Learning Route Nicaragua

‘Passion rebuilds the world for the youth. It makes all things alive and significant.’ -
Ralph Waldo Emerson

Advantages, challenges and lessons learned from Latin America’s young rural talents

By Adolfo Castrillo

As we continued on our learning route in Nicaragua, the passion and potential of youth took the forefront. 

This learning space was presented to us by Procasur with the support of the Ministry of Family Economy, the implementing agency for the IFAD-funded PROCAVAL and PRODOSEC projects that we visited along the route. 

Some questions come to mind from the interesting discussions fostered along the way. How can we empower young rural talents to rebuild our world? How can we invest resources, know-how and manpower to ensure long-term sustainability, peace and progress?

First off, we must understand the context that frames the issue. According to Procasur, there are 120 million young people in Latin America and the Caribbean today, if we define “youth” as people between 15 and 29. Of these, about 30 million live in rural areas, with boys outnumbering girls (53 to 47 per cent). In the countryside as a whole, young people comprise about 25 per cent of the population today.

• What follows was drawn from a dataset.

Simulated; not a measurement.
{"formula": "NaPrO2", "space_group": "I4_1/amd", "property": "point defect", "of": {"defect": "Eu on Pr's site"}, "method": {"name": "HSE06 supercell at one k-point, with the atoms held where r²SCAN left them after a search in PBEsol, and corrected for its size", "program": "VASP 6.6.1, with our DFT code for the band gap and the permittivities, and pydefect 0.10.1 for the correction", "known_error": "Levels of a 4f shell weren't checked against measurement, but in r²SCAN Eu's lay 1.1 and 2.9 eV nearer the valence band, in two crystals, than an empirical model of spectra puts them."}, "notes": ["Charges from +2 to −2 were calculated, in a supercell of 64 atoms whose images lie 9.6 Å apart. There, at one mean-value k-point, away from Γ, VASP relaxed 17 defect structures with PBEsol, and then, with r²SCAN, the best at each charge that the defect held. A relaxation stops, often at its first step in the second functional, once it is predicted to gain under 4 meV more in the first or 8 meV in the second, and that gain is counted. One that runs out of steps may have up to 50 meV left. The size correction (after Kumagai and Oba) uses a static permittivity of 14 to 27 by axis.", "VASP then ran HSE06 on four of the defect's structures and on the perfect cell, with the atoms held. Those are the states that were stable in r²SCAN or might become so, with any other spin that lay lowest in PBEsol but that neither of the two could hold, and the hybrid hasn't tested any other charge. The valence-band top is the perfect cell's highest level, moved by r²SCAN's step from its k-point to the true top, and the gap of 4.7 eV is HSE06's by our DFT code. The 4f electrons of Pr are held in the core, so any band edge, level or trapping that they would bring is left out.", "Each charge's spin was set by Hund's rule. An electron that might trap itself beside it wasn't sought.", "The remaining notes are on the crystal's structure and ground state.", "Pr is calculated as trivalent, with its 4f electrons held in the core, so their moment and levels are left out. Its PAW file is pslibrary's, regenerated with an added f projector that was set by agreement with VASP.", "Pr's filled 4f level can really lie above the anions' bands, and narrow the gap greatly.", "The gap in r²SCAN is usually too narrow, unless a real 4f level lies inside it."], "caution": "Some of these results are doubtful; see the notes after them.", "values": {"stable_charges": null, "transition_levels": null}, "structure": {"origin_choice": 2, "cell": {"a": 4.784, "c": 11.135}, "sites": [["Na", "4a", 0, 0.75, 0.125], ["Pr", "4b", 0, 0.25, 0.375], ["O", "8e", 0, 0.25, 0.156]], "relaxed_in": "r²SCAN", "starting_structure": "a calculated one from the Materials Project"}, "ground_state": {"method": "r²SCAN", "program": "our DFT code", "energy_above_hull_meV_per_atom": 0, "magnetic_order_without_4f_moments": "none"}, "notes_on_the_results": {"notes": ["Its levels in HSE06 aren't settled, since not every run finished soundly.", "Counting from the valence-band top, the study from r²SCAN's energies, in the same gap, has (+1/0) at 0.86 eV; (0/−1) at 3.58 eV.", "These further numbers aren't settled. HSE06 has only a state at a charge of −1, and so no level.", "The remaining notes are on the crystal's structure and ground state.", "Learned potentials relaxed some other structures of this formula and put them higher, and DFT didn't calculate them, so one may still be lower."]}, "run_times": {"this_property": ["Our DFT code, r²SCAN single point (8 atoms, 75 k-points): 6 s on 4 vCPUs (Intel Xeon).", "Our DFT code, HSE06 single point with band energies (8 atoms, 75 k-points, bands at 2 k-points): 24 s on 16 vCPUs (AMD EPYC).", "Our DFT code, r²SCAN single point with band energies (8 atoms, 147 k-points, bands at 4 k-points): 8 s on 4 vCPUs (Intel Xeon).", "Our DFT code, r²SCAN DFPT Γ-point phonons, permittivity and Born charges with their ground state (8 atoms, 75 k-points, 144-point k-mesh for the field's response in a reduced basis, 384-point k-mesh for the sum of the electric susceptibility): 3.3 min on 4 vCPUs (AMD EPYC).", "pydefect, finite-size charge corrections, 19 runs: 2 to 3 s each on 4 vCPUs, summing to 43 s.", "Its runs, timed or not, include those on the perfect crystal, and the semilocal search for the defect's structures."]}}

Their access to opportunities, education, assets and the such will be a deciding factor in the future of food security, economic development and environmental sustainability not just in Latin America but across the globe.

The stakes are high, indeed. As we learned during the presentations by Procasur and from the young people themselves, besides having an abundance of passion, energy and ambition, there is a competitive advantage of this new generation of rural talents. If we look at the region as a whole, young people have higher levels of education than their parents, they know how to use new technology and are open to innovation.

Perhaps most importantly, young people stand at a crossroads. In the next few years, these rural talents will choose to stay in their communities, leave for the bigger cities (or mid-sized rural hubs that are growing exponentially in the region). They will decide to follow the road of peace and inclusion into the society as a whole or they will fall into a non-virtuous cycle attached to the drug trade, gangs and easy money.

It’s not going to be easy making these choices. And while there are numerous comparative advantages to being young, there are tons of disadvantages, too. 

With complex inheritance systems and relatively high levels of population growth, we simply don’t have the land, assets, institutions or policies in place to empower these youth.

If we continue on the path we are on today, most of Latin America’s young people will remain an invisible majority. 

So what can we do to make it better? 

Four clear themes are emerging from this Learning Route and our work with youth in the region over the past several years. 

Young people need

•    Access to technical and business development assistance

•    Insertion into labor markets

•    Access to land and productive capital 

•    Access to financial services

Young Rural Enterprisers Program

The IFAD-supported Procasur Corporation is running this Learning Route along with similar learning spaces across the Global South. Procasur started looking at rural youth in the region in 2008 with the Young Rural Talents Program. The program sought to identify problems and needs, challenges and opportunities. 

The Young Rural Enterprisers Program builds on this work, promoting innovation and focusing its energies on meeting the unique demands of today’s rural youth. The project will achieve this goal and work toward reducing rural poverty by using knowledge as a key driver for change, by fostering political dialogue and by co-financing innovative youth-run micro-enterprises. 

This venture funding will invest at least half of its resources in women-run enterprises, also providing the means to share these lessons between a new network of tomorrow’s rural leaders.